Questioning Israel's most powerful person - in his own home

Everything – from the chairs on which the investigators and Netanyahu sit, to the timing of the questioning – is planned.

PM Benjamin Netanyahu visits Jerusalem district police headquarters (photo credit: GPO)
PM Benjamin Netanyahu visits Jerusalem district police headquarters
(photo credit: GPO)
Last week, Prime Minister Benjamin Netanyahu sat across from police investigators of the National Fraud Unit for two sessions, in which he was questioned under caution for a total of eight hours, as part of an ongoing corruption investigation.
The psychology of these interrogations – and any future questioning of Netanyahu, are highly important to police investigators who seek to gain an upper-hand on the prime minister.
Everything – from the chairs on which the investigators and Netanyahu sit, to the timing of the questioning – is planned.
“Because of past investigations, Netanyahu is skilled at being questioned and he knows the psychology of the investigations,” said attorney Yair Regev, a former senior officer of the National Fraud Unit, who investigated former Prime Ministers Ehud Olmert, Ariel Sharon and former defense minister Yitzhak Mordechai.
Netanyahu is the second consecutive prime minister to be questioned by the unit, following Ehud Olmert, who was convicted of bribery in 2014.
Last Monday, Dep.-Ch. Koresh Barnur, head of the National Fraud Unit, was seen entering the prime minister’s house on Balfour Street to begin the initial three-hour interrogation. Netanyahu was again questioned on Thursday, this time for five hours, on allegations he accepted gifts and thereby breached the public trust, and reportedly regarding an alleged bribery attempt from businessman Arnon “Noni” Mozes, the principal owner of Yediot Aharonot.
At Netanyahu’s residence, one room is given to police for the interrogation and another as the “control room,” where the questioning is monitored and recorded.

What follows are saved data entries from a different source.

{"formula": "Ca3Ni2O6", "sg": "I4/mmm", "xc": "ML-r²SCAN+U", "average sound velocity [km/s]": 4.32}
{"formula": "Al4Zn8Co2Rh", "sg": "C2/c", "xc": "ML-r²SCAN", "average sound velocity [km/s]": 3.26}
{"formula": "AuNi2Zn7", "sg": "R3m", "xc": "ML-r²SCAN", "average sound velocity [km/s]": 1.99}
{"formula": "Nb3Sn2Ta3", "sg": "Cm", "xc": "ML-r²SCAN", "average sound velocity [km/s]": 2.16}
{"formula": "Ba2SSe", "sg": "Pmn2_1", "xc": "ML-r²SCAN+rVV10", "average sound velocity [km/s]": 2.47}
{"formula": "Ge2IrLaRu", "sg": "I-4m2", "xc": "ML-r²SCAN", "average sound velocity [km/s]": 3.09}
{"formula": "Cu2S4TiZn", "sg": "P3", "xc": "ML-r²SCAN", "average sound velocity [km/s]": 2.87}
{"formula": "FeNb5Si4", "sg": "P4/mmm", "xc": "ML-r²SCAN", "average sound velocity [km/s]": 4.19}
{"formula": "As4Ni4Zr3", "sg": "I-42m", "xc": "ML-r²SCAN", "average sound velocity [km/s]": 3.46}
{"formula": "Au3BaSc4", "sg": "P4/mmm", "xc": "ML-r²SCAN", "average sound velocity [km/s]": 1.97}
{"formula": "AsLi6O8P", "sg": "P2_1/c", "xc": "ML-r²SCAN", "average sound velocity [km/s]": 4.30}
{"formula": "Hf4N5Rb", "sg": "Cmcm", "xc": "ML-r²SCAN", "average sound velocity [km/s]": 3.37}
{"formula": "C14H16N2O8Sr", "sg": "P-1", "xc": "ML-r²SCAN+rVV10", "average sound velocity [km/s]": 2.50}
{"formula": "Hg3O8PdSc3", "sg": "P2_1/m", "xc": "ML-r²SCAN", "average sound velocity [km/s]": 2.44}
{"formula": "Bi2PTe3", "sg": "P-3m1", "xc": "ML-r²SCAN+rVV10", "average sound velocity [km/s]": 1.74}
{"formula": "Au3Mn2Zn", "sg": "P2/m", "xc": "ML-r²SCAN", "average sound velocity [km/s]": 1.73}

Police seek to catch a suspect off balance during questioning and draw contradictions from their answers, Regev said.
As opposed to most interrogations, which take place at the police station, a prime minister is questioned at his home or office.
This poses a challenge for investigators, who thereby lose the element of control of the environment, remarked Regev.
“It is a place that isn’t isolated enough, and it is also a place where Netanyahu has a significant psychological advantage on the investigators,” he said.
Investigators should try to arrange the questioning room so it looks like an interrogation room, to help regain some of that control, according to Regev. They should remove any table between themselves and Netanyahu “to see his whole body and all his movements.”
Moreover they should ensure their chairs are slightly higher than that of the prime minister, to prevent the psychological effect of “Netanyahu looking down on them.”